> _BRIEF_: Would you reproduce exactly the lines below from the one holding "antifluorite disodium oxide" through the one holding "According to DFT-r2SCAN, orthorhombic", inclusive, and no others?

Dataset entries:
------------------------
DFT results

compound & space group & functional & result \\
\hline
Gd2MgO2Se2 & R-3m & DFT-r2SCAN & density 6.69 g/cm³; cohesive energy 5.73 eV/atom \\
Rb$_{2}$Ga$_{2}$O(BO$_{3}$)$_{2}$ & P2$_{1}$/c & DFT-r2SCAN & shear modulus 16 GPa; Young's modulus 42 GPa \\
Sc$_{7}$IrBr$_{12}$ (11$\bar{2}$0) & R$\bar{3}$ & r2SCAN+rVV10 & adsorption energy of CO by the try's functional -0.65 eV; length of the adsorbed CO's bond 1.129 Å \\
L21 Ni$_{2}$MnIn (331) & - & DFT-r2SCAN & surface energy 1.59 J/m² \\
BeF2 & Cm & r2SCAN+rVV10 & net magnetic moment 0.00 μB per atom \\
AgTi3Se6 & P-31m & DFT-HSE06 & theoretical band gap 0.31 eV \\
4H-InN & - & r2SCAN+rVV10 & shear modulus 55 GPa; Young's modulus 146 GPa \\
BaSrCeO$_{4}$ & Pnma & DFT-HSE06 & theoretical least direct gap 3.47 eV \\
Hf$_{5}$In$_{7}$Ga$_{5}$Sn$_{3}$ & F222 & DFT (LDA) & density 10.31 g/cm³; energy above competing phases 61 meV/atom; states at Fermi level 0.24 per eV per atom \\
Ba4Sb2O & Pcca & DFT-r2SCAN & net magnetic moment 0.00 μB per atom \\
InIrO$_{4}$ & P2$_{1}$/c & DFT-r2SCAN & bulk modulus 205 GPa \\
Rb$_{2}$CoWTe$_{2}$O$_{12}$ & C2/m & r2SCAN+U & largest atomic moment 0.95 μB; magnetisation 0.00 T; lead of parallel spins over the best other order -1 meV per magnetic atom \\
In$_{2}$Se$_{7}$ & P2$_{1}$2$_{1}$2$_{1}$ & r2SCAN+rVV10 & formation energy -0.31 eV per atom \\
Sr6CdZr(BO3)6 & R-3 & DFT-r2SCAN & formation energy -2.99 eV per atom \\
Ba$_{2}$RhPd (100) & Cm & DFT-r2SCAN & surface energy 0.53 J/m² \\
Cu$_{2}$WMoO$_{8}$ & P$\bar{1}$ & DFT-r2SCAN & density 6.65 g/cm³; energy above competing phases 2 meV/atom; cohesive energy 5.40 eV/atom \\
LiSH·H2O in C2/m, No. 12 by r²SCAN+rVV10 => electron effective mass 0.51 m0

Formula	Space group	Method	Result
orthorhombic LaP₅O₁₄	-	HSE	computed smallest direct gap 7.54 eV; bandgap calculated with spin–orbit coupling (SOC) 7.45 eV
RaNaPO₄	P3m1	HSE	computed smallest direct gap 6.10 eV; bandgap calculated with spin–orbit coupling (SOC) 6.10 eV; computed E_g^dir (with SOC) 6.10 eV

Na₂SbO₃F (I4mm, tetragonal) | HISS | computed lowest direct bandgap 4.850 eV
Li2AcGaSe3S (Cm) | PET-OMat-S+D3(BJ) (machine-learned potential) | B_0 54 GPa
K₂TaNb₅O₁₆ (P1, triclinic) | r2SCANh | computed electronic band gap 4.11 eV
YPb₂ (Cmcm, orthorhombic), ε_biax = -0.75% in the (100) plane | HSEsol+SOC | computed electronic band gap 0.00 eV
TiNiPtAl (F-43m, cubic), P = 8 GPa | PBEsol | D(E) averaged from about 0.2 eV below to about 0.2 eV above E_F 0.821 states/eV per atom | Fermi-surface average of v_F 2.962 10⁵ m/s
MgCdS₂ (Pmmn, orthorhombic) | mTASK | computed electronic band gap 2.73 eV
Cd3Hg3S2Se4 (P3m1) | Stillinger-Weber (force field) | B_0 56 GPa
AlB₄N₅ (R3m, rhombohedral) | PBEsol (remark: without LO-TO splitting) | highest-frequency Γ mode without LO–TO splitting 1246 cm⁻¹
CuHgInS₃ (P1, triclinic) | HSEsol | computed electronic band gap 0.61 eV
SrMgOTe (P63mc) | vdW-DF2 (remark: without LO-TO splitting) | highest-frequency Γ mode without LO–TO splitting 616 cm⁻¹
Zr₃Cu₂ (I4/mmm, tetragonal) | rVV10 | enthalpy of formation -0.11 eV atom⁻¹
Hf₃BN₂ (Immm, orthorhombic), ε_biax = -2.25% in the (001) plane | HSE03 | computed electronic band gap 0.00 eV
MgGa2Te2Se2 (C2) | WC | conduction-band effective mass 0.15 m_0
ZrMoSi (Fmmm, orthorhombic) | PET-OMAD-S (machine-learned potential) | atomic volume 16.1 Å3/atom
KNaZnTe2 (I-4m2) | r2SCAN | direction-averaged hole mass m_h (harmonic mean) 0.639 m_0
MgScHf2N (P4/mmm) | r2SCAN | enthalpy of formation -0.78 eV atom⁻¹
InB₃P₃As (P3m1, trigonal) | HISS | D(E) averaged from about 0.2 eV below to about 0.2 eV above E_F 0.131 states/eV per atom
Sn₆SiO₈ (F-43m, cubic), P = 2.5 GPa | HISS | computed electronic band gap 2.18 eV
In3Ga2P2As3 (C2) | WC (remark: doubtful: the gap is so narrow that the bands may be inverted) | conduction-band effective mass 0.02 m_0
hexagonal zinc(II) sulfide, shear strain of +6.75% between the [1-100] and [0001] directions | PET-OMat-S+D3(BJ) (machine-learned potential) | wavenumber of the lowest-lying optical phonon at the Brillouin zone centre (negative if imaginary) 63.52 cm⁻¹
antifluorite disodium oxide | LDA | G_Hill 36.72 GPa | Young's modulus (Voigt–Reuss–Hill average) 90.86 GPa | elastic tensor component C11 121.8 GPa | elastic tensor component C12 25.55 GPa | elastic tensor component C44 30.60 GPa | highest Γ-point phonon frequency of the simulation cell 370.9 cm⁻¹
HfNb₂Mo₃ (Cmmm, orthorhombic), at the lattice parameters of TiNb₂Mo₃ | PBEsol | D(E) averaged from about 0.2 eV below to about 0.2 eV above E_F 0.879 states/eV per atom
Zr2SiP3 (P-4m2) | MACE-MPA-0 (machine-learned potential) | wavenumber of the lowest-lying optical phonon at the Brillouin zone centre (negative if imaginary) 117.8 cm⁻¹
Cd₂Zn₂SeTe₃ (P-4m2, tetragonal) | HSE06 | wavenumber of the lowest-lying optical phonon at the Brillouin zone centre (negative if imaginary) 34.02 cm⁻¹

First-principles data

According to DFT-r2SCAN, orthorhombic Mg2SO in Cmmm, orthorhombic (+5.4% shear strain between [010] and [100]) has a static dielectric constant of 6.5.
At the DFT-r2SCAN level, K2HfTeO6 in Fm-3m (+2.4% uniaxial strain along [001]) (remark: doubtful: two programs disagree under PBEsol) shows a static dielectric constant of 18.5.
At the DFT-r2SCAN level, trigonal Sc2YLi3S3Te3 in P31m, trigonal shows a static dielectric constant of 13.5.
According to DFT-r2SCAN, monoclinic In2ScYN4 in C2/m, monoclinic (+2.4% biaxial strain in the (001) plane) has a static dielectric constant of 78.7.
At the DFT-r2SCAN level, rhombohedral Au3Cs3P2 in R-3m, rhombohedral shows a static dielectric constant of 12.1.
At the DFT-PBEsol level, monoclinic ordered Sr0.5Ca1.5SnO4 in Pm, monoclinic shows a static dielectric constant of 12.5.
According to DFT-r2SCAN, cubic AlAgRb2Br6 in Fm-3m, cubic has a static dielectric constant of 10.8.
According to DFT-r2SCAN, trigonal PtRbO6I in P312, trigonal (+1.6% biaxial strain in the (11-20) plane) has a static dielectric constant of 7.0.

Calculated properties

1. YCsTe3O8 in R-3, #148: HSE06 hybrid DFT volume per atom 17.4 A^3/atom; vs experiment: volume 17.48 Å³/atom (298 K, diffraction)
2. Al4W in Cm, #8: optB86b-vdW net magnetic moment μ 0.00 μ_B/atom
3. rock-salt sodium hydride: vdW-DF-cx formation enthalpy -0.24 eV per atom; vs experiment: formation enthalpy -13.7 kcal/mol (rock-salt, 298 K)
4. VNa3B6O13 in P2_12_12_1, #19: r2SCAN meta-GGA formation enthalpy -2.55 eV per atom
5. B2 GaNi: vdW-DF2 length of lattice vector a 3.019 Å; vs experiment: a = 2.892 Å (diffraction)
6. C15 Zn2Hf: LAK length of lattice vector a 7.399 Å; vs experiment: a = 7.32 Å (experimental value quoted from Drašner and Blažina)
7. Zn3P2S8 in P-4n2: RPBE length of lattice vector a 8.104 Å, unit-cell edge length c 9.297 Å; vs experiment: a = 7.823, c = 9.053 Å (diffraction)
8. Sn4As3 in R-3m, #166: HSE06+D3 length of lattice vector a 4.009 Å, unit-cell edge length c 36.244 Å; vs experiment: a = 4.087, c = 36.045 Å (X-ray diffraction)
Simulation summary

compound	system	theory	Al–C distance of the forming or breaking bond in the activated complex [angstrom]	Al–Mo distance of the forming or breaking bond in the activated complex [angstrom]	C–Mo distance of the forming or breaking bond in the activated complex [angstrom]
clean molybdenum (110) surface	reaction AlEt3 → AlEt2* + Et* (AlEt3 = triethylaluminium) at a full inhibitor layer of (dimethylamino)trimethylsilane (bound by SiMe3(NMe2) → SiC5H14N* + ½ H2; 2.0 per nm²), less one molecule per cell,, 1.54 nm² periodic slab model	r2SCAN+rVV10	2.95	2.60	2.27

tetragonal Mn3Pt (space group #115), (100) in-plane biaxial strain of +4.5%, no out-of-plane cell relaxation / r2SCAN / magnetic moment: 0.00 μB/atom
monoclinic ordered Ta0.5Nb0.5P (space group #7) / PET-MAD-S 1.6 (machine-learned potential) / volume: 15.9 Å³/atom
cubic YReFe4 (space group #216) / r2SCAN / density: 9.537 g/cm³ / mean distance to the nearest neighbour: 2.619 Å / lattice constant a: 7.028 Å / mean distance from the Fe site to its 6 nearest neighbours: 2.485 Å
tetragonal Ba2CdN2 (space group #139), uniaxial [110] strain of +1% / PBEsol / calculated band gap: 0.28 eV
rhombohedral PdCo3GeSi3 (space group #146), under an applied pressure of 5 GPa / r2SCAN / volume: 11.5 Å³/atom
monoclinic orthophosphoric acid (space group #8), under an applied pressure of 4 GPa / rev-vdW-DF2 (remark: doubtful) / hole mass (harmonic mean over directions): 2.503 m_e
hexagonal PtZn2Ge (space group #194), (0001) biaxial strain, ε = +3% / PBEsol / density of states within about 0.2 eV of the Fermi level: 0.185 states/eV per atom / energy relative to the unstrained cell: 26.52 meV/atom / mean in-plane stress, positive in tension: 8.467 GPa
tetragonal AuInS2 (space group #84) / LAK / calculated smallest direct gap: 3.600 eV
trigonal ZrSnS2Se2 (space group #156), (0001) biaxial strain, ε = +2.4% / GLLB-SC / electron effective mass: 0.50 m_e
triclinic Y4V3GaO12 (space group #2) / MACE-MPA-0 (machine-learned potential) / bulk modulus: 175 GPa
orthorhombic Cs2MgPb (space group #63) / r2SCAN / formation energy: -0.25 eV/atom
monoclinic SrAuO2 (space group #12), uniaxial [010] strain of -1.5% / mBJ (remark: doubtful) / electron effective mass: 1.35 m_e
orthorhombic VMnCoCu (space group #47) / LDA (remark: doubtful) / elastic Debye temperature: 539.5 K
tetragonal Ba2Au3Se2Te2 (space group #139) / HSE06 (remark: doubtful: it includes the strain energy of another functional's geometry) / formation energy: -0.78 eV/atom
PbCrF6 (space group I4/m) / PBEsol+SOC / magnetic moment: 0.25 μB/atom
Sr2SH2 (space group I4/mmm) / PET-MAD-S 1.6 (machine-learned potential) / shear modulus (Hill average): 28.12 GPa / Young's modulus (Hill average): 70.73 GPa / elastic constant C11: 127.7 GPa / elastic constant C12: 4.76 GPa / elastic constant C13: 17.56 GPa / elastic constant C33: 102.7 GPa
| Compound | Space group | Case | Theory | Remark | Result |
|---|---|---|---|---|---|
| amorphous Si2N2O (1.7 NH2/nm², 3.4 OH/nm², 3.4 NH/nm²) | - | MoCl5 adsorbed on a full inhibitor layer of (dimethylamino)trimethylsilane (bound by SiMe3(NMe2) + H* → SiC3H9* + C2H7N; 2.5 per nm²), less one molecule per cell,, 1.18 nm² supercell | r²SCAN+rVV10 | one patch of a glass that a learned potential made; the slab has a lower form | shortest adsorbate–surface Cl–H distance (Cl of the adsorbate, H of the surface) 2.79 Å; height of the precursor Mo atom above the topmost heavy atom of the undisturbed layer 0.6 Å; q_Bader of the adsorbed molecule -0.25 e |
| AlNi | Pm-3m, #221 | Hf(Al) center | PBEsol + defect scattering theory | not checked against measurements | residual resistivity per atomic percent in the dilute limit 6.57 μΩ cm per at.% |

## elemental silicon-I, complex formed by a carbon interstitial and a substitutional platinum atom, charge -1, spin 1/2, about Cs symmetry, nucleus: Si with 4 Si at 2.30 to 2.36 Å, 3.36 Å from the atom with the most spin, mean of 2 alike
hybrid DFT (HSE06) results
remark: the isotropic part lacks core polarization
isotropic ²⁹Si hyperfine coupling a: -25.4 MHz
axial ²⁹Si hyperfine coupling b (A∥ = a + 2b): -3.49 MHz

## zinc-blende Si<sub>0.5</sub>Ge<sub>0.5</sub> (F-43m, no. 216), complex formed by a silicon vacancy and phosphorus on the silicon site, an ordered alloy, charge 0, spin 1/2, about C1 symmetry, nucleus: Si with 4 Ge at 2.39 to 2.42 Å, 5.91 Å from the atom with the most spin
r2SCAN on HSE06 geometries results
remark: the ground state is unsure; the isotropic part lacks core polarization
isotropic ²⁹Si hyperfine coupling a: -18.9 MHz
axial ²⁹Si hyperfine coupling b (A∥ = a + 2b): -4.16 MHz

## α-quartz silicon(IV) oxide, complex formed by a silicon vacancy and fluorine on the oxygen site, charge 0, spin 1/2, about C1 symmetry, nucleus: Si with 4 O at 1.61 to 1.65 Å, 1.65 Å from the atom with the most spin
PBEsol on HSE06 geometries results
remark: the isotropic part lacks core polarization
isotropic ²⁹Si hyperfine coupling a: 42.2 MHz
axial ²⁹Si hyperfine coupling b (A∥ = a + 2b): -1.18 MHz

## 4H-carborundum, complex formed by a hydrogen interstitial and a hydrogen interstitial, 4H polytype, charge -1, spin 1/2, about C1 symmetry, nucleus: Si with 4 C at 1.88 to 1.89 Å, 3.95 Å from the atom with the most spin
hybrid DFT (HSE06) results
remark: this charge is never the stable one; the isotropic part lacks core polarization
isotropic ²⁹Si hyperfine coupling a: -26.8 MHz
axial ²⁹Si hyperfine coupling b (A∥ = a + 2b): -3.53 MHz

## β-trisilicon tetranitride (P6<sub>3</sub>/m, no. 176), carbon on the silicon site, charge -1, spin 1/2, about C1 symmetry, nucleus: Si with 4 N at 1.72 to 1.77 Å, 3.0 Å from the atom with the most spin
hybrid DFT (HSE06) results
remark: this charge is never the stable one; the isotropic part lacks core polarization
isotropic ²⁹Si hyperfine coupling a: -75.5 MHz
axial ²⁹Si hyperfine coupling b (A∥ = a + 2b): -4.13 MHz

## HfSiO4 (I41/amd), vacancy of O next to interstitial H, charge -2, spin 1/2, about C1 symmetry, nucleus: Si with 3 O at 1.70 to 1.72 Å, 2.7 Å from the atom with the most spin
DD-PBE0 on HSE06 geometries results
remark: the isotropic part lacks core polarization
isotropic ²⁹Si hyperfine coupling a: 52.5 MHz
axial ²⁹Si hyperfine coupling b (A∥ = a + 2b): -6.71 MHz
------------------------
> _SOLUTION TO THIS TASK_:
antifluorite disodium oxide | LDA | G_Hill 36.72 GPa | Young's modulus (Voigt–Reuss–Hill average) 90.86 GPa | elastic tensor component C11 121.8 GPa | elastic tensor component C12 25.55 GPa | elastic tensor component C44 30.60 GPa | highest Γ-point phonon frequency of the simulation cell 370.9 cm⁻¹
HfNb₂Mo₃ (Cmmm, orthorhombic), at the lattice parameters of TiNb₂Mo₃ | PBEsol | D(E) averaged from about 0.2 eV below to about 0.2 eV above E_F 0.879 states/eV per atom
Zr2SiP3 (P-4m2) | MACE-MPA-0 (machine-learned potential) | wavenumber of the lowest-lying optical phonon at the Brillouin zone centre (negative if imaginary) 117.8 cm⁻¹
Cd₂Zn₂SeTe₃ (P-4m2, tetragonal) | HSE06 | wavenumber of the lowest-lying optical phonon at the Brillouin zone centre (negative if imaginary) 34.02 cm⁻¹

First-principles data

According to DFT-r2SCAN, orthorhombic Mg2SO in Cmmm, orthorhombic (+5.4% shear strain between [010] and [100]) has a static dielectric constant of 6.5.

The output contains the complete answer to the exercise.